BRUCE McGARVEY REPORTS ON A RECENT ASSIGNMENT IN BRAZIL

Three months combining research, teaching, and seminars at four universities in the State of Sao Paulo

I was asked by Professor Douglas Franco at the Instiuto de Quimica de Sao Carlos, Universidade de Sao Paulo, to come to Sao Carlos and help them with developing the use of their new Electron Spin Resonance (ESR) Spectrometer, and to teach an advanced graduate course in ESR to their students and faculty. He managed to get me a Fellowship with all expenses paid.

Sao Carlos is a city of 100,000 that is a three-hour drive north of Sao Paulo (if you drive at at 140 km/h). Although the temperature is in the low 30's during the day, it was quite bearable due to a constant breeze. It always cooled down in the night.

THE CITY IS SURROUNDED by sugar cane fields and orange groves. Orange juice is a major product and they really make out when Florida has a freeze. Large bags of oranges were being sold for $1 at road-side stands.

I gave nine seminars at four universities in the State of Sao Paulo. Mathilde came down for the last two weeks and we travelled to Foz do Iguacu, (the falls there would swallow five Niagaras), Rio, Belo Horizonte, and Ouro Preto. I have agreed to return for four months in October.

THIS SUMMER we will be attending conferences in St. John's and Vancouver and travelling around both places. My NSERC grant was also renewed for another four years, so I guess I won't be fully retired for several more years. Bruce R. McGarvey: beprm@uwindsor.ca

WALT ROMANOW REPORTS ON LIFE IN THE GOLDEN WEST

A true Westerner, Walter says cold weather is a small price to pay for the "constant sunshine" of the West; he too is keeping active in his research.

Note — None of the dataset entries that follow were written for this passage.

Relaxed structures: ZnSnAsSb

One point defect at a time was put into ZnSnAsSb: As vacancy; As-on-Sn antisite; Sb vacancy. The perfect cell has 28 atoms. Its lattice was held, and the atoms relaxed.

A neutral As vacancy in ZnSnAsSb (R3m), 28-atom cell, relaxed in PBEsol:
{"group": "R3", "cell": {"a": 11.266, "c": 21.186}, "sites": [["As", "9b", 0.0432, 0.2287, 0.9402], ["As", "9b", 0.1375, 0.7029, 0.2747], ["Sb", "3a", 0, 0, 0.753], ["Sb", "9b", 0.048, 0.2365, 0.4237], ["Sb", "9b", 0.1676, 0.7107, 0.7618], ["Sn", "3a", 0, 0, 0.1868], ["Sn", "9b", 0.0524, 0.2403, 0.8168], ["Sn", "9b", 0.1352, 0.716, 0.1512], ["Zn", "3a", 0, 0, 0.6246], ["Zn", "9b", 0.0355, 0.4295, 0.9677], ["Zn", "9b", 0.143, 0.7099, 0.6329]]}

A neutral As-on-Sn antisite in ZnSnAsSb (R3m), 28-atom cell, relaxed in PBEsol:
{"group": "R3", "cell": {"a": 11.266, "c": 21.186}, "sites": [["As", "3a", 0, 0, 0.0126], ["As", "3a", 0, 0, 0.131], ["As", "9b", 0.0478, 0.2391, 0.8022], ["As", "9b", 0.1419, 0.7135, 0.1377], ["Sb", "3a", 0, 0, 0.6159], ["Sb", "9b", 0.0514, 0.2376, 0.2821], ["Sb", "9b", 0.1492, 0.7105, 0.6167], ["Sn", "9b", 0.0492, 0.2409, 0.6793], ["Sn", "9b", 0.1445, 0.7184, 0.0146], ["Zn", "3a", 0, 0, 0.4861], ["Zn", "9b", 0.0479, 0.2372, 0.1513], ["Zn", "9b", 0.1443, 0.7137, 0.4843]]}

A neutral Sb vacancy in ZnSnAsSb (R3m), 28-atom cell, relaxed in PBEsol:
{"group": "R3", "cell": {"a": 11.266, "c": 21.186}, "sites": [["As", "3a", 0, 0, 0.7081], ["As", "9b", 0.048, 0.236, 0.3742], ["As", "9b", 0.1424, 0.7137, 0.7051], ["Sb", "9b", 0.0572, 0.2535, 0.8543], ["Sb", "9b", 0.1466, 0.7312, 0.1906], ["Sn", "3a", 0, 0, 0.5854], ["Sn", "9b", 0.0357, 0.1896, 0.2523], ["Sn", "9b", 0.146, 0.721, 0.582], ["Zn", "3a", 0, 0, 0.0423], ["Zn", "9b", 0.0478, 0.2398, 0.7223], ["Zn", "9b", 0.1442, 0.7148, 0.0615]]}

Here's an excerpt from a communiqu‚ from Romanow, a member now living in Edmonton.

ALL'S WELL IN THE GOLDEN WEST. The sunshine is a constant and manages to make up for any temperature deficiencies. In a way, I appreciate the weather here. It's possible to dress for the cold; but how do you dress for the heat? The bicycling possibilities, except in the months when there's deep snow, are almost year-round (not quite, but almost).

JAKE* manages to keep me going; last week I received my complimentary copies of an updated second edition edition of a text that he and I wrote earlier. As well, we're still trying to hammer out papers on election negative advertising. This sort of activity keeps an old man off the streets!

*Jake (Walter) Soderlund, Walt Romanow's collaborator in several research projects, is currently Head of the Department of Political Science at the University.